Thursday, October 29, 2015

Effectiveness of 'Your-Call-To-Action'


 -- Effectiveness of 'Your-Call-To-Action' -- 
 
 * Written by Wayne Elsey - author of the book, "The Rise and Fail of Charities In the 21st Century: How The Nonprofit World Is Changing And What You Can Do To Be Ready" available on Amazon. http://notyourfatherscharity.com

 
Recently I have been sketching out and writing my next book about effective marketing for nonprofit and social enterprise organizations. One of the elements that I think is important, but is oftentimes missed is the "call to action" (CTA). It's common best practice to have call to action buttons on your website and to engage your supporters to take some, well, action.

Once you have your website all set up and designed, it's important to remember that the work is not done. You need to see how your pages are performing. You want to know how your CTA buttons and links are working. When people visit your site, are they subscribing to your newsletter? Are they making a donation? Are they contacting you? If they're not, you have a problem and you need to tweak what you're doing because you're not engaging visitors enough to have them want to get actively involved with your nonprofit or social enterprise.

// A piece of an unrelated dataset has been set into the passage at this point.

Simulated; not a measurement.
{"formula": "LiTlReCl6", "space_group": "P-31c", "property": "refractive index and optical absorption", "method": {"name": "r²SCAN+rVV10 by independent particles, moved to HSE06's gap, without excitons, local fields, phonons or spin–orbit coupling", "program": "dft", "known_error": "We have no test on magnets, and in our tests on 54 other crystals with direct gaps over 1.2 eV, it missed the refractive index measured below the gap by 3% on average."}, "notes": ["Spin–orbit coupling, which is left out, may change the gap and this spectrum.", "The onsets share the error of HSE06's gap. In our one test on a magnet of a 4d or 5d metal HSE06's gap was about 2 eV wider than the measured one, and in 44 magnetic insulators of 3d metals it missed by 0.7 eV on average.", "The remaining notes are on the crystal's structure and ground state.", "Without a U, the gap in r²SCAN+rVV10 of a compound with moments on an open d shell can be several times too narrow.", "With spin–orbit coupling a gap in r²SCAN+rVV10 is usually too narrow, so it needn't be nearer the real one than the gap without.", "The magnetic orders were compared without spin–orbit coupling, which is strong on Re, and can change which is lowest.", "r²SCAN+rVV10 can choose the wrong magnetic order, or give one to a crystal that really has none."], "caution": "Some of these results are doubtful; see the notes after them.", "structure": {"cell": {"a": 6.355, "c": 13.867}, "sites": [["Li", "2c", "1/3", "2/3", 0.25], ["Tl", "2b", 0, 0, 0], ["Re", "2d", "2/3", "1/3", 0.25], ["Cl", "12i", 0.0198, 0.3752, 0.6513]], "relaxed_in": "r²SCAN+rVV10", "starting_structure": "a calculated one from the Alexandria database"}, "values": {"refractive_index_at_long_wavelengths": 1.94, "electronic_permittivity": 3.75, "refractive_index_at_589_nm": 2.02, "refractive_index_at_589_nm_by_polarisation": {"across c": 2.0, "along c": 2.05}, "birefringence_at_long_wavelengths": 0.041, "birefringence_at_589_nm": 0.054, "abbe_number": 13, "onset_of_direct_absorption_at_1_per_μm_eV": 2.92, "onset_above_band_gap_eV": 0.1, "onset_of_direct_absorption_at_10_per_μm_eV": 3.09, "direct_absorption_at_589_nm_per_μm": 0, "efficiency_of_an_ideal_solar_cell_0.5_μm_thick_by_direct_absorption_percent": 4.6}, "ground_state": {"method": "r²SCAN+rVV10", "program": "dft", "energy_above_hull_meV_per_atom": 37, "magnetic_order": "antiferromagnetic"}, "notes_on_the_results": {"notes": ["Every transition is moved up by 0.99 eV, which makes the least direct gap 2.82 eV, as in HSE06. That is also its band gap.", "The transition across r²SCAN+rVV10's least direct gap is forbidden or nearly so: its Kane energy 2|p|²/m is under 0.01 eV. The first transition at that point whose mean Kane energy is 1 eV or more lies 2.08 eV higher.", "The polarisations' onsets lie close together: their spread, from where one reaches 1 per μm to where all do, is 0.04 eV.", "Up to 10 eV, the mean ε₂, smoothed by 0.1 eV, has 5 peaks, of which the lowest in energy and the most prominent are 1.2 at 3.1 eV, 3.8 at 5.1 eV, 4.3 at 7.0 eV and 4.9 at 8.0 eV.", "Sunlight (AM1.5G) offers 2.9 mA/cm² above the band gap of 2.82 eV, of which a film 500 nm thick on a mirror, with no reflection at its front, absorbs 2.0. With only the radiative loss of a perfect absorber with that gap, a film's efficiency would be 4.6%.", "In a magnet one shift for all transitions is crude, and those within an ion's own shell, which colour many such crystals, are missing. Its magnetic order, with its orbitals, has less symmetry than the given structure, and so adds to any difference between polarisations. Domains, or warmth, would average that part out. With Tl, spin–orbit coupling could lower the edge by anything from almost nothing to about 1.2 eV, and no value from this spectrum is corrected for that. If p, d or f levels of Tl and Re form a band edge, spin–orbit coupling mixes them, which can brighten a weak or forbidden transition, though not one that parity forbids.", "The order of its spins splits polarisations that the given structure makes alike, so the spread of the onsets is unsure, and the birefringence may owe something to that order.", "The remaining notes are on the crystal's structure and ground state.", "The ground state's band edges weren't searched for again with spin–orbit coupling, so its gap with that may be too wide."]}, "run_times": {"this_property": ["HSE06 single point with band energies (36 atoms, 6 k-points, bands at 8 k-points, spin-polarised): 2.6 min on 32 vCPUs (Intel Xeon).", "r²SCAN+rVV10 single point with independent-particle optics (36 atoms, 54 k-points, 339 bands, k·p interpolation between the k-points, spin-polarised): 5.1 min on 16 vCPUs (Intel Xeon).", "r²SCAN+rVV10 single point with independent-particle optics (36 atoms, 54 k-points, 1 k-point for the optics, 84 empty bands, spin-polarised): 2.5 min on 16 vCPUs (Intel Xeon).", "Together these used 3.4 vCPU-hours."]}}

As I have been taking a look at nonprofit websites and social media pages, such as Facebook, one glaring issue I have found is CTA buttons and links essentially being lost. I am a big believer in the less is more approach on design. There seems to be a tendency to have that "Donate Now", "Join Us", or "Volunteer" surrounded by a lot of text with minimal pictures or contrast. What happens in this scenario is that the button is glossed over or lost to the eye. It doesn't stand out.

If, however, a button is clear, colorful, not surrounded and lost in the design, it is easy for someone taking a look at your site to find and click it. That's what you want.

Did you know that the most visited page of a website is the "About Us" page? As you do your analysis you will probably see that it's also true for your organization. But, there will be other pages that will outperform. When you are developing or enhancing your website, you want to make sure you have a call to action button or link on every page of your site. Again, you're looking for individuals to become actively engaged with you and convert themselves from just someone passing by to being involved. In order to increase your chances of this occurring, you need to provide them with the opportunity, on every page, to take some form of action.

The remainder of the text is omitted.